Quote:Original post by JoeJ
Stop thinking about too hardware specific stuff - improve th algorithm first! :)
Stop attempting to improve the algorithm - implement the standard graphics pipeline first! ;-)
Seriously, hundreds of researchers and engineers have formed the graphics pipeline as we know it today. The z-buffer has proven to be very valuable. Not only does it perform well, both in theory as in practice, it's accurate for any situation.
Quote:This is still the best VSD algo I know, nothing I've ever read seems better. Or am I wrong?
It totally depends on the situation. If you're rendering a static low-polygon scene and you have access to the BSP, it can be very efficient. But for other conditions this approach either just doesn't work or shows a bad worst-case behavior. Furthermore, if I'm not mistaken this doesn't work with intersecting polygons.
Quote:Hierarchical Z-Buffers looks like a very inefficient solution to me, acceptable only for hardware rendering.
It's not inefficient at all, in its context. It reduces bandwidth significantly, and avoids the rendering of whole tiles of pixels.
So if hierarchical z-buffers are so perfect for hardware rendering, why doesn't it apply to software rendering? Well, first of all, there's a totally different balance between processing power and bandwidth. On a CPU, for every 32-bit of bandwith you only have about 1.5 clock cycles to do your processing. So any attempt at reducing bandwidth is rather futile; you're processing limited, so just use the damn bandwidth. On a GPU, you're sharing the bandwidth with tens of processing units. So if you don't limit bandwidth usage, many of those units won't recieve any data and your expensive hardware can use only a fraction of its processing power. Secondly, on a CPU you do have the ability to pull pixels 'out of the pipeline'. By doing the z-test early you can skip that pixel if it's hidden, and start processing the next pixel right away. In hardware, pixel processing is 'all or nothing'. Once pixels enter the pipeline, you can't pull them out again. You can only make decisions on batches (tiles) of pixels. So it's natural to use at least one layer of hierarchical z-buffer to perform the z-test for a whole tile before it enters the pixel pipeline.
So should we "stop thinking about too hardware specific stuff"? I don't think so. The choice of algorithm heavily depends on the architecture. On the other hand, "premature optimization is the root of all evil". So even if you think you know what's faster for the hardware you're working with, it's safer to implement the straightforward approach and get it fully functional first, then profile for the real bottlenecks, and only then start worrying about how to impove performance (if necessary). It's so situation dependent that any guesses without prior experience are almost always going to be wrong.
So, applying that to this thread's topic, I really advise clapton to first try the standard z-buffer. It's simple, quite efficient in most situations, and produces perfect results. After every other aspect of his application is finished, he can profile performance and determine whether the z-buffer is a bottleneck or not. If not, fantastic. If it is, see you all again in a few months... ;-)

● Your task:
What does the forum post above say on these points?
1. About how many clock cycles of processing does a CPU have for every 32 bits of bandwidth?
2. What is called "the root of all evil"?
3. What is clapton advised to try first?

● Data provided:
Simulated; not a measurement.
{"property": "nucleation of a metal on a surface: a small cluster, flat against heaped", "metal": "Ag", "atoms": 6, "substrate": "Mo(110)", "series": ["Ag clusters on Mo(110), by the number of atoms", "Clusters of 6 atoms on Mo(110), by the metal", "Clusters of 6 Ag atoms, by the substrate"], "slab": "The slab was cut from the bulk crystal, and its lowest 48 atoms are held. Its cell has 96 atoms.", "method": "Plane-wave PAW DFT, with a dipole correction, a 3×3 k-mesh and 0.15 eV of Gaussian smearing, from which the energies are extrapolated to none. r²SCAN+rVV10 (cutoff 450 eV) chose the structures. RPBE (420 eV) and PBEsol (420 eV) relaxed those again wherever they give a value, with no wider search. Each of these has its own lattice constant. In the DFT code each final energy had a search for lower electronic states with collinear spins, which doesn't try every magnetic order. There is no spin–orbit, zero-point or thermal term, and no vibrations were calculated. The free atom is in each method's lowest state, which needn't be the real atom's.", "search": "The learned potentials PET-MAD-S v1.6.0 and PET-OMat-S v1.0.0 (with D3) relaxed 200 random, grown and altered starts, and any that split or came within 4.3 Å of its periodic image was dropped. r²SCAN+rVV10 at 450 eV on a 2×2 k-mesh shifted off Γ began to relax 20 of their low structures, and went on with 8, of which 4 had the full settings. A potential also chose some of the relaxations' steps, but every structure here ends on DFT's own forces (at most 0.06 eV/Å, or 0.08 in the other relaxed methods).", "definitions": "A cluster is heaped if an atom sits on top of others, or stands over 1.2 Å above one and clearly further from the slab, so an upright one counts. Any other is called flat, and can be tilted, puckered or even three-dimensional. Either may be a saddle. One under which a bond of the slab has parted counts apart, as reacted. Reactions, alloying and defects weren't searched for. But for their difference, the energies are of the lower of flat and heaped, and a positive binding is a gain.", "known_errors": "This method missed our own marks against measurements. In r²SCAN+rVV10, dimers' binding on metals had a median error of 47% (0.09 eV; always guessing the measured median gives 34%), too strong in 6 of 14, with the right sign in 10 of 11 changes over 0.1 eV. Lone atoms' binding, nearly all on metals, had a median error of 26% (0.53 eV; always guessing the measured median gives 15%), too strong in 21 of 26, with the right sign in 48 of 62 changes over 0.1 eV. Whether the flat cluster of six is the lower gave the observed wetting in 50 of 59 pairs, and wrongly said 'wets' in 9 and 'does not wet' in 0, while guessing that metals alone are wetted gets 50. No nitride, silica or passivated face was among these. A search of twice the effort from another seed, on 25 random pairs of this sort, ended over 0.1 eV lower for 8 of 129 structures and as much higher for 1 (by at most 1.2 eV, or 11% of that one's binding against free atoms). It found 6 forms that the first hadn't, and missed 3. With a denser mesh (and a metal one layer thicker) or a wider sheet, the binding per atom of 12 clusters of four against free atoms moved by at most 0.09 eV (2%). Heaped less flat moved by at most 0.11 eV (10% of its mean size), but for one case whose new search missed the lowest heap, by 2.0 eV.", "energies_eV": {"heaped less flat, for the whole cluster (positive if flat is lower)": {"r²SCAN+rVV10": 0.97, "RPBE": 0.75, "PBEsol": 0.98}, "binding per atom, against lone adatoms": {"r²SCAN+rVV10": 0.19, "RPBE": 0.06, "PBEsol": 0.2}, "binding of the last atom, against a lone adatom": {"r²SCAN+rVV10": 0.3, "RPBE": 0.11, "PBEsol": 0.3}, "energy per atom over the bulk metal": {"r²SCAN+rVV10": -0.09, "RPBE": -0.3, "PBEsol": -0.16}, "binding per atom, against free atoms": {"r²SCAN+rVV10": 3.26, "RPBE": 2.32, "PBEsol": 3.25}, "binding against two clusters, of 4 and 2 atoms": {"r²SCAN+rVV10": 0.46, "RPBE": 0.16, "PBEsol": 0.46}, "binding against two clusters, of 3 and 3 atoms": {"r²SCAN+rVV10": 0.5, "RPBE": 0.2, "PBEsol": 0.49}}, "agreement_on_the_sign": {"heaped less flat, for the whole cluster (positive if flat is lower)": "all 3 methods agree", "binding per atom, against lone adatoms": "all 3 methods agree"}, "structures_in_r²SCAN+rVV10": {"surface_cell_ang": [[10.89, -7.7], [7.26, 10.27]], "flat": {"shape": "planar", "raised_atoms": 0, "distances_between_neighbours_ang": [2.84, 2.84, 2.84, 2.84, 2.92, 2.92, 2.96, 3.02, 3.02], "each_atom's_nearest_in_the_slab_ang": ["Mo 2.75, Mo 2.82, Mo 2.99", "Mo 2.72, Mo 2.81, Mo 3.06", "Mo 2.81, Mo 2.88", "Mo 2.75, Mo 2.82, Mo 3.00", "Mo 2.72, Mo 2.81, Mo 3.08", "Mo 2.73, Mo 2.84"], "heights_over_the_clean_slab's_highest_atom_but_H_ang": [2.28, 2.25, 2.37, 2.28, 2.25, 2.27], "largest_move_of_a_slab_atom_but_H_ang": 0.09, "bader_charge_e": -1.3, "atoms'_Hirshfeld_moments_muB": [0.0, 0.0, 0.0, 0.0, 0.0, 0.0], "moment_of_the_cell_muB": 0.0, "work_function_eV": 4.24, "binding_within_the_cluster_lifted_off_and_frozen_eV": 8.43, "binding_of_that_frozen_cluster_to_the_slab_eV": 11.15, "distance_to_its_periodic_image_ang": 8.3, "atoms_from_its_middle_ang": ["Ag 2.58 -0.63 0.00", "Ag 0.73 -3.01 -0.03", "Ag -0.25 -0.35 0.08", "Ag -1.45 2.23 0.00", "Ag -3.08 -0.31 -0.03", "Ag 1.46 2.07 -0.02"], "nearest_slab_atoms_ang": ["Mo -2.12 0.86 -2.29", "Mo 1.50 -1.70 -2.29", "Mo 0.60 0.87 -2.31", "Mo -3.98 -1.73 -2.29", "Mo -0.33 -4.31 -2.29", "Mo -0.29 3.48 -2.25", "Mo 3.36 0.90 -2.25", "Mo 2.44 3.47 -2.29", "Mo -1.25 -1.75 -2.21", "Mo 4.23 -1.70 -2.25", "Mo -3.03 3.43 -2.25", "Mo 2.41 -4.28 -2.25", "Mo -4.86 0.86 -2.25"]}, "heaped": {"shape": "three-dimensional", "raised_atoms": 1, "distances_between_neighbours_ang": [2.66, 2.68, 2.79, 2.82, 2.85, 2.86, 2.88, 2.91, 2.99, 3.1, 3.43], "each_atom's_nearest_in_the_slab_ang": ["Mo 2.72, Mo 2.82, Mo 3.08", "Mo 2.78, Mo 2.88, Mo 3.16", "Mo 4.32", "Mo 2.73, Mo 2.89, Mo 2.99", "Mo 2.80, Mo 2.84, Mo 3.02", "Mo 2.72, Mo 2.81"], "heights_over_the_clean_slab's_highest_atom_but_H_ang": [2.24, 2.35, 4.31, 2.29, 2.33, 2.25], "largest_move_of_a_slab_atom_but_H_ang": 0.07, "bader_charge_e": -1.08, "atoms'_Hirshfeld_moments_muB": [0.0, 0.0, 0.0, 0.0, 0.0, 0.0], "moment_of_the_cell_muB": 0.0, "work_function_eV": 4.3, "binding_within_the_cluster_lifted_off_and_frozen_eV": 8.3, "binding_of_that_frozen_cluster_to_the_slab_eV": 10.31, "distance_to_its_periodic_image_ang": 8.1, "atoms_from_its_middle_ang": ["Ag -1.01 -2.02 -0.39", "Ag -1.76 0.73 -0.28", "Ag -0.07 -0.59 1.68", "Ag 1.11 0.68 -0.34", "Ag 1.84 -2.01 -0.30", "Ag -0.11 3.22 -0.38"], "nearest_slab_atoms_ang": ["Mo -1.96 -3.18 -2.65", "Mo -1.03 2.01 -2.64", "Mo 1.74 2.04 -2.61", "Mo 0.78 -3.19 -2.60", "Mo 0.81 4.60 -2.64", "Mo -0.11 -0.58 -2.64", "Mo 2.64 -0.55 -2.59", "Mo -2.85 -0.61 -2.58", "Mo 3.49 -3.12 -2.57", "Mo -1.92 4.56 -2.59", "Mo -3.70 1.97 -2.57"]}}, "lone_adatom": {"binding_against_the_free_atom_eV": {"r²SCAN+rVV10": 3.07, "RPBE": 2.25, "PBEsol": 3.04}, "in_r²SCAN+rVV10": {"each_atom's_nearest_in_the_slab_ang": ["Mo 2.73, Mo 2.73, Mo 3.09, Mo 3.10"], "heights_over_the_clean_slab's_highest_atom_but_H_ang": [2.19], "largest_move_of_a_slab_atom_but_H_ang": 0.04, "bader_charge_e": -0.24, "atoms'_Hirshfeld_moments_muB": [0.0], "moment_of_the_cell_muB": 0.0, "work_function_eV": 4.55}}, "free_atom's_unpaired_electrons": {"r²SCAN+rVV10": 1.0, "RPBE": 1.0, "PBEsol": 1.0}, "bulk_metal_cohesive_energy_eV": {"r²SCAN+rVV10": 3.17, "RPBE": 2.02, "PBEsol": 3.09}, "clean_slab_in_r²SCAN+rVV10": {"work_function_eV": 4.75}, "other_runs": "Those of the lone adatom, the clean slab and the other references are in this pair's record of two atoms, and each smaller cluster's in its own.", "run_times": ["search for a cluster's structures on the learned potential PET-MAD-S v1.6.0 (102 atoms): 571 s on 8 vCPUs (AMD EPYC).", "search for a cluster's structures on the learned potential PET-OMat-S v1.0.0 (102 atoms): 295 s on 8 vCPUs (AMD EPYC).", "r²SCAN+rVV10 points of a first look at a cluster (first steps chosen on PET-MAD-S v1.6.0, corrected to them), in the DFT code, 9 runs (102 atoms): 160 to 415 s each on 8 vCPUs (AMD EPYC, AMD EPYC 9755).", "r²SCAN+rVV10 points of a first look at a cluster (first steps chosen on PET-OMat-S v1.0.0, corrected to them), in the DFT code, 11 runs (102 atoms): 152 to 442 s each on 8 vCPUs (AMD EPYC, AMD EPYC 9755).", "r²SCAN+rVV10 points that relax a cluster (first steps chosen on PET-MAD-S v1.6.0, corrected to them), in the DFT code, 3 runs (102 atoms): 170 to 227 s each on 8 vCPUs (AMD EPYC 9755).", "r²SCAN+rVV10 points that relax a cluster (first steps chosen on PET-OMat-S v1.0.0, corrected to them), in the DFT code (102 atoms): 779 s on 8 vCPUs (AMD EPYC 9755).", "r²SCAN+rVV10 points that relax a cluster, with the search for lower states (first steps chosen on PET-OMat-S v1.0.0, corrected to them), in the DFT code (102 atoms): 1,086 s on 32 vCPUs (AMD EPYC 9755).", "r²SCAN+rVV10 points that relax a cluster, with the search for lower states (first steps chosen on PET-MAD-S v1.6.0, corrected to them), in the DFT code, 3 runs (102 atoms): 1,139 to 1,993 s each on 32 vCPUs (AMD EPYC 9755, Intel Xeon).", "RPBE points that relax a cluster, with the search for lower states (first steps chosen on PET-OMat-S v1.0.0, corrected to them), in the DFT code (102 atoms): 431 s on 32 vCPUs (AMD EPYC 9755).", "PBEsol points that relax a cluster, with the search for lower states (first steps chosen on PET-OMat-S v1.0.0, corrected to them), in the DFT code (102 atoms): 817 s on 32 vCPUs (Intel Xeon).", "r²SCAN+rVV10 single points of a cluster lifted off its slab, with the search for lower states, in the DFT code, 2 runs (6 atoms): 99 to 152 s each on 8 vCPUs (AMD EPYC 9755).", "RPBE points that relax a cluster, with the search for lower states (first steps chosen on PET-MAD-S v1.6.0, corrected to them), in the DFT code (102 atoms): 260 s on 32 vCPUs (AMD EPYC).", "PBEsol points that relax a cluster, with the search for lower states (first steps chosen on PET-MAD-S v1.6.0, corrected to them), in the DFT code (102 atoms): 746 s on 32 vCPUs (Intel Xeon)."]}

● Solution to the exercise:
1. About 1.5 clock cycles.
2. Premature optimization.
3. The standard z-buffer.